Oven light would not work--faulty socket

  • Customer: Delores from Warren, MN
  • Difficulty: Easy
  • Time to Complete: 15 - 30 mins
  • Tools Required: Screw drivers, Socket set
  • 3 of 5 people found this instruction helpful
After removing the back of the stove, the old light socket was fairly easy to remove. The new socket slipped in place and the wires reattached and now the oven has a light again. A very simple process--especially for someone who's not an expert in repairing appliances.

broken inside door glass

  • Customer: welborn from hutto, TX
  • Difficulty: Easy
  • Time to Complete: 30 - 60 mins
  • Tools Required: Screw drivers
  • 3 of 5 people found this instruction helpful
took the door off, removed the screws, removed the back of the door, took the broken glass out, put new glass in, reassemble door, put door back on.

Oven Light Would Not Work, Old Bulb Broken

  • Customer: LOUIS from FREEPORT, TX
  • Difficulty: Really Easy
  • Time to Complete: Less than 15 mins
  • Tools Required: Nutdriver, Screw drivers
  • 4 of 8 people found this instruction helpful
Had already removed back covers and disconntedted power. When io received parts I replaced them in reverse oder I had removed them. Took me longer to replace back covers because of my bad diabetic hands. Thanks very much, yopu savbed me a bunch. God bless you and yours, god bless america.

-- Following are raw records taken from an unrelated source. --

Calculated properties

gaseous Mo(tBu)Cl5, name: (tert-butyl)pentachloromolybdenum / r2SCAN-D4//ωB97X-D3(BJ) (remark: not checked against measurements; the neutral has a lower form) / vertical IP 8.83 eV / adiabatic ionization potential with rearrangement of the cation 6.40 eV / EA_vert 3.43 eV
gaseous CoOI, name: iodooxocobalt / CCSD(T)//ωB97X-D3(BJ) (remark: not checked against measurements; includes a large, rough spin-orbit shift) / vertical IP 9.70 eV
gaseous As(NH2), name: amidoarsenic / ωB97M-V//ωB97X-D3(BJ) (remark: not checked against measurements; a ground state's spin is unsure) / vertical IP 7.77 eV / IP_ad 7.44 eV / EA_vert 0.65 eV / adiabatic electron affinity 0.71 eV
gaseous Cu(N2), name: (dinitrogen)copper / B2GP-PLYP-D3(BJ)//ωB97X-D3(BJ) (remark: not checked against measurements) / vertical IP 7.71 eV / IP_ad 6.76 eV / EA_vert 1.03 eV / adiabatic electron affinity 1.08 eV / E(neutral) − E(anion) at the anion's equilibrium geometry 1.09 eV
gaseous ZnCpEt, name: (cyclopentadienyl)(ethyl)zinc / B2GP-PLYP-D3(BJ)//ωB97X-D3(BJ) (remark: not checked against measurements) / vertical IP 8.59 eV / adiabatic ionization potential with rearrangement of the cation 8.11 eV
gaseous SiS, name: silicon monosulfide / r2SCAN-D4//ωB97X-D3(BJ) (remark: this method's mean absolute error is over its lab check's limit) / vertical IP 10.32 eV
gaseous GaH2(NMe3), name: dihydrido(trimethylamine)gallium / B2GP-PLYP-D3(BJ)//ωB97X-D3(BJ) (remark: not checked against measurements) / vertical IP 6.27 eV / IP_ad 5.23 eV / adiabatic electron affinity 0.40 eV / E(neutral) − E(anion) at the anion's equilibrium geometry 0.94 eV
gaseous SeH(NHMe), name: hydrido(methylamido)selenium / r2SCAN-D4//ωB97X-D3(BJ) (remark: not checked against measurements) / vertical IP 8.91 eV / IP_ad 7.82 eV / adiabatic electron affinity EA_ad (anion fragments into a weakly bound complex) 0.55 eV / VDE (fragmented anion, loosely held together) 2.54 eV
gaseous AlH(OtBu), name: (tert-butoxo)hydridoaluminium / PBE0-D3(BJ)//ωB97X-D3(BJ) (remark: not checked against measurements) / vertical IP 7.49 eV / adiabatic ionization potential with rearrangement of the cation 6.63 eV / EA_vert 0.65 eV / adiabatic electron affinity 1.05 eV / E(neutral) − E(anion) at the anion's equilibrium geometry 1.40 eV
gaseous RhI, name: rhodium monoiodide / B2GP-PLYP-D3(BJ)//ωB97X-D3(BJ) (remark: not checked against measurements; includes a large, rough spin-orbit shift) / vertical IP 8.29 eV
gaseous GaMe(NHtBu), name: (tert-butylamido)(methyl)gallium / ωB97M-V//ωB97X-D3(BJ) (remark: not checked against measurements) / vertical IP 7.18 eV / IP_ad 5.81 eV / EA_vert 0.75 eV / adiabatic electron affinity 1.26 eV / E(neutral) − E(anion) at the anion's equilibrium geometry 1.59 eV
gaseous SiMe3(OEt), name: ethoxytrimethylsilane / B2GP-PLYP-D3(BJ)//ωB97X-D3(BJ) (remark: not checked against measurements) / vertical IP 9.85 eV / IP_ad 9.10 eV
gaseous AsOBr2, name: dibromooxoarsenic / r2SCAN-D4//ωB97X-D3(BJ) (remark: not checked against measurements) / vertical IP 10.05 eV / adiabatic ionization potential with rearrangement of the cation 9.23 eV / EA_vert 3.47 eV / adiabatic electron affinity 4.08 eV / E(neutral) − E(anion) at the anion's equilibrium geometry 4.33 eV
gaseous NBr3, name: nitrogen tribromide / ωB97M-V//ωB97X-D3(BJ) / vertical IP 9.68 eV
gaseous CuCl(PH3), name: chloro(phosphine)copper / ωB97M-V//ωB97X-D3(BJ) (remark: not checked against measurements) / vertical IP 9.36 eV / adiabatic electron affinity 0.07 eV / E(neutral) − E(anion) at the anion's equilibrium geometry 0.57 eV
gaseous TiO(OH)2, name: dihydroxooxotitanium / PBE0-D3(BJ)//ωB97X-D3(BJ) (remark: not checked against measurements) / vertical IP 11.36 eV / IP_ad 10.02 eV / EA_vert 0.94 eV / adiabatic electron affinity 1.20 eV / E(neutral) − E(anion) at the anion's equilibrium geometry 1.49 eV
gaseous TeOF3, name: trifluorooxotellurium / PBE0-D3(BJ)//ωB97X-D3(BJ) (remark: not checked against measurements) / vertical IP 12.38 eV / EA_vert 3.53 eV / E(neutral) − E(anion) at the anion's equilibrium geometry 5.27 eV
gaseous CuCl(C2H4), name: chloro(ethylene)copper / CCSD(T)//ωB97X-D3(BJ) (remark: not checked against measurements) / vertical IP 9.76 eV / IP_ad 9.96 eV / EA_vert 0.07 eV / adiabatic electron affinity 0.45 eV / E(neutral) − E(anion) at the anion's equilibrium geometry 1.24 eV
gaseous RuCl4, name: ruthenium tetrachloride / CCSD(T)//ωB97X-D3(BJ) (remark: not checked against measurements; a ground state's spin is unsure) / vertical IP 9.60 eV / IP_ad 9.61 eV / adiabatic electron affinity 4.25 eV
gaseous SiH2(SMe2), name: (dimethyl sulfide)dihydridosilicon / r2SCAN-D4//ωB97X-D3(BJ) (remark: not checked against measurements) / vertical IP 7.43 eV / IP_ad 6.80 eV / adiabatic electron affinity EA_ad (anion fragments into a weakly bound complex) 0.32 eV / VDE (fragmented anion, loosely held together) 1.67 eV
gaseous FeF2(CO), name: carbonyldifluoroiron / B2GP-PLYP-D3(BJ)//ωB97X-D3(BJ) (remark: not checked against measurements) / vertical IP 10.16 eV / IP_ad 9.92 eV / EA_vert 0.41 eV / adiabatic electron affinity 1.28 eV / E(neutral) − E(anion) at the anion's equilibrium geometry 2.21 eV
gaseous LuOF, name: fluorooxolutetium / PBE0-D3(BJ)//ωB97X-D3(BJ) (remark: not checked against measurements) / vertical IP 8.91 eV / IP_ad 8.39 eV / EA_vert 1.50 eV / adiabatic electron affinity 1.56 eV / E(neutral) − E(anion) at the anion's equilibrium geometry 1.64 eV
gaseous SiClBrI, name: bromochloroiodosilyl radical / ωB97M-V//ωB97X-D3(BJ) (remark: not checked against measurements) / vertical IP 8.48 eV / EA_vert 2.22 eV / adiabatic electron affinity 3.22 eV / E(neutral) − E(anion) at the anion's equilibrium geometry 3.80 eV
gaseous SiCl3(NHtBu), name: (tert-butylamino)trichlorosilane / PBE0-D3(BJ)//ωB97X-D3(BJ) (remark: not checked against measurements) / vertical IP 9.23 eV / IP_ad 8.69 eV / adiabatic electron affinity 0.32 eV / E(neutral) − E(anion) at the anion's equilibrium geometry 2.46 eV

Computed values

ωB97M-V//ωB97X-D3(BJ) run on gas-phase silylation TiCpCl3 + SiH4 → Ti(SiH3)Cl3 + CpH (remark: not checked against measurements) finished: reaction enthalpy at 298 K = 180.9 kJ/mol, Gibbs energy of reaction at 100 °C and 1 bar = 168.4 kJ/mol, Gibbs energy of reaction at 200 °C and 1 bar = 165.5 kJ/mol, Gibbs energy of reaction at 300 °C and 1 bar = 162.6 kJ/mol, Gibbs energy of reaction at 400 °C and 1 bar = 159.8 kJ/mol
r2SCAN+rVV10//PBE0-D3(BJ) run on the gas-phase reaction CF2CCHC(CF2)OH → CF2CCHC(CF2)O + H finished: reaction enthalpy at 298 K = 320.9 kJ/mol
CCSD(T)//PBE0-D3(BJ) run on the gas-phase reaction Al(Me-amd)(CH3)2 → Al(CH3NC(CH3)NCH2)(CH3)2 + H, Me-amd: N,N'-dimethylacetamidinate (remark: not checked against measurements) finished: reaction enthalpy at 298 K = 368.4 kJ/mol
ωB97M-V//PBE0-D3(BJ) run on the gas-phase reaction V(OiPr)4 → VH(OiPr)3 + Me2CO (remark: not checked against measurements) finished: reaction enthalpy at 298 K = 179.4 kJ/mol, Gibbs energy of reaction at 298 K and 1 bar = 119 kJ/mol, Gibbs energy of reaction at 500 K and 1 bar = 76 kJ/mol, Gibbs energy of reaction at 700 K and 1 bar = 34 kJ/mol
rev-vdW-DF2//PBE0-D3(BJ) run on the gas-phase reaction SiH3CH2CHCH2 → CH3CHCH2 + SiH2 (remark: not checked against measurements) finished: reaction enthalpy at 298 K = 220.5 kJ/mol
ωB97M-V//PBE0-D3(BJ) run on the gas-phase reaction Ru(acac)3 → Ru(acac)2 + acac, acac: acetylacetonate (remark: not checked against measurements) finished: reaction enthalpy at 298 K = 312.3 kJ/mol
ωB97M(2)//PBE0-D3(BJ) run on the gas-phase reaction SeEt2 + NH3 → SeEt(NH2) + C2H6 (remark: not checked against measurements) finished: reaction enthalpy at 298 K = 39.0 kJ/mol
CCSD(T)//ωB97X-D3(BJ) run on gas-phase protolysis Ni(CH2CHCH2)Cp + HCl → Ni(CH2CHCH2)Cl + CpH (remark: the same calculation in ωB97M-V missed its lab check on transition metals' reaction enthalpies; a large T1 diagnostic) finished: reaction enthalpy at 298 K = 66.7 kJ/mol
CCSD(T)//PBE0-D3(BJ) run on gas-phase reaction SbH2Ph → SbH + C6H6 (remark: not checked against measurements) finished: reaction enthalpy at 298 K = 65.1 kJ/mol
r2SCAN-D4//PBE0-D3(BJ) run on gas-phase reaction MoCpMe(CO)3 + H2 → MoCpH(CO)3 + CH4 (remark: not checked against measurements) finished: reaction enthalpy at 298 K = -92.7 kJ/mol
PW6B95-D3(BJ)//ωB97X-D3(BJ) run on gas-phase reaction Hf(N(CH3)2)4 + Si(NH2)4 → Hf(NHSi(NH2)3)(N(CH3)2)3 + HN(CH3)2, second reactant: a molecular model of an amino group; surface modeled: silicon nitride (remark: not checked against measurements; the new group bends back onto the metal, which a surface may not allow) finished: reaction enthalpy at 298 K = -45.9 kJ/mol
CCSD(T)//PBE0-D3(BJ) run on the gas-phase reaction La(OiPr)3 + NH3 → La(NH2)(OiPr)2 + iPrOH (remark: not checked against measurements) finished: reaction enthalpy at 298 K = 89.5 kJ/mol
PBE0-D3(BJ) run on gas-phase reaction Ti(N(CH3)2)3Cp → Ti(N(CH3)2)2Cp + N(CH3)2 (remark: not checked against measurements) finished: reaction enthalpy at 298 K = 256.2 kJ/mol, reaction entropy at 298 K and 1 bar = 202 J/(mol K)
PW6B95-D3(BJ)//ωB97X-D3(BJ) run on gas-phase reaction Si(CH3)3(N(CH3)2) + cyclo[NHSiH2NHSiH2] → Si(CH3)3(NHSiH2NHSiH2N(CH3)2), second reactant: a molecular model of a silazane ring of two Si; surface modeled: silicon nitride (remark: not checked against measurements; a structure keeps a stray imaginary mode) finished: reaction enthalpy at 298 K = -110.6 kJ/mol
PW6B95-D3(BJ)//ωB97X-D3(BJ) run on the gas-phase addition MoOF4 + HI → Mo(OH)F4I (remark: not checked against measurements) finished: reaction enthalpy at 298 K = 59.8 kJ/mol
PBE0-D3(BJ)//ωB97X-D3(BJ) run on gas-phase ligand exchange RuCp2 + Al(CH3)3 → Ru(CH3)Cp + Al(CH3)2Cp (remark: not checked against measurements) finished: reaction enthalpy at 298 K = 295.6 kJ/mol
RPBE//PBE0-D3(BJ) run on gas-phase reaction H2 → 2 H (remark: not checked against measurements) finished: reaction enthalpy at 298 K = 419.0 kJ/mol
ωB97M(2)//PBE0-D3(BJ) run on gas-phase reaction Ru(CH2CHCH2)2(cod) → RuH(CH2CHCH2)(cod) + CH2CCH2, cod: 1,5-cyclooctadiene (remark: not checked against measurements) finished: reaction enthalpy at 298 K = 260.7 kJ/mol
ωB97M(2)//PBE0-D3(BJ) run on gas-phase reaction PH2(iPr) → PH3 + propene (remark: not checked against measurements) finished: reaction enthalpy at 298 K = 93.3 kJ/mol
ωB97M(2)//PBE0-D3(BJ) run on gas-phase reaction OCHCHCO → CHCHO + CO (remark: not checked against measurements; a species has a lower, rearranged form) finished: reaction enthalpy at 298 K = 319.1 kJ/mol
RPBE//PBE0-D3(BJ) run on gas-phase reaction Rh2Cl2(PF3)4 → Rh2Cl2(PF3)3 + PF3 (remark: not checked against measurements) finished: reaction enthalpy at 298 K = 161.8 kJ/mol
rev-vdW-DF2//PBE0-D3(BJ) run on gas-phase reaction Al(CH3)2Br → Al(CH2)Br + CH4 (remark: not checked against measurements) finished: reaction enthalpy at 298 K = 263.7 kJ/mol
r2SCAN-D4//ωB97X-D3(BJ) run on gas-phase silylation Al(CH3CH(CH3)O)(CH3)2 + Si2H6 → Al(CH3CH(CH3)O)(SiH3)(CH3) + SiH3CH3 (remark: not checked against measurements) finished: reaction enthalpy at 298 K = 3.1 kJ/mol
PW6B95-D3(BJ)//ωB97X-D3(BJ) run on the gas-phase ligand exchange MoCl4 + AlI3 → MoCl3I + AlClI2 (remark: not checked against measurements) finished: reaction enthalpy at 298 K = -18.5 kJ/mol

one of the cooktop burners would not ignite

  • Customer: Ronnie F from McKinney, TX
  • Difficulty: Really Easy
  • Time to Complete: 15 - 30 mins
  • Tools Required: Screw drivers, Wrench set
  • 3 of 5 people found this instruction helpful
removed knobs, burnners, top cover plate, disconnecte two gas lines from burnners to controls, lifted burnner bar, unscrewed igniter, installed new ingiter, and then reassembled cooktop. There was a total of ten screws removed, and two gas lines disconnected. The total repair time was about twenty minutes. I ordered the part on line and it was at my home in less than 48 hours. Happy ending the cooktop works great, and the repair cost only equaled the cost of the part.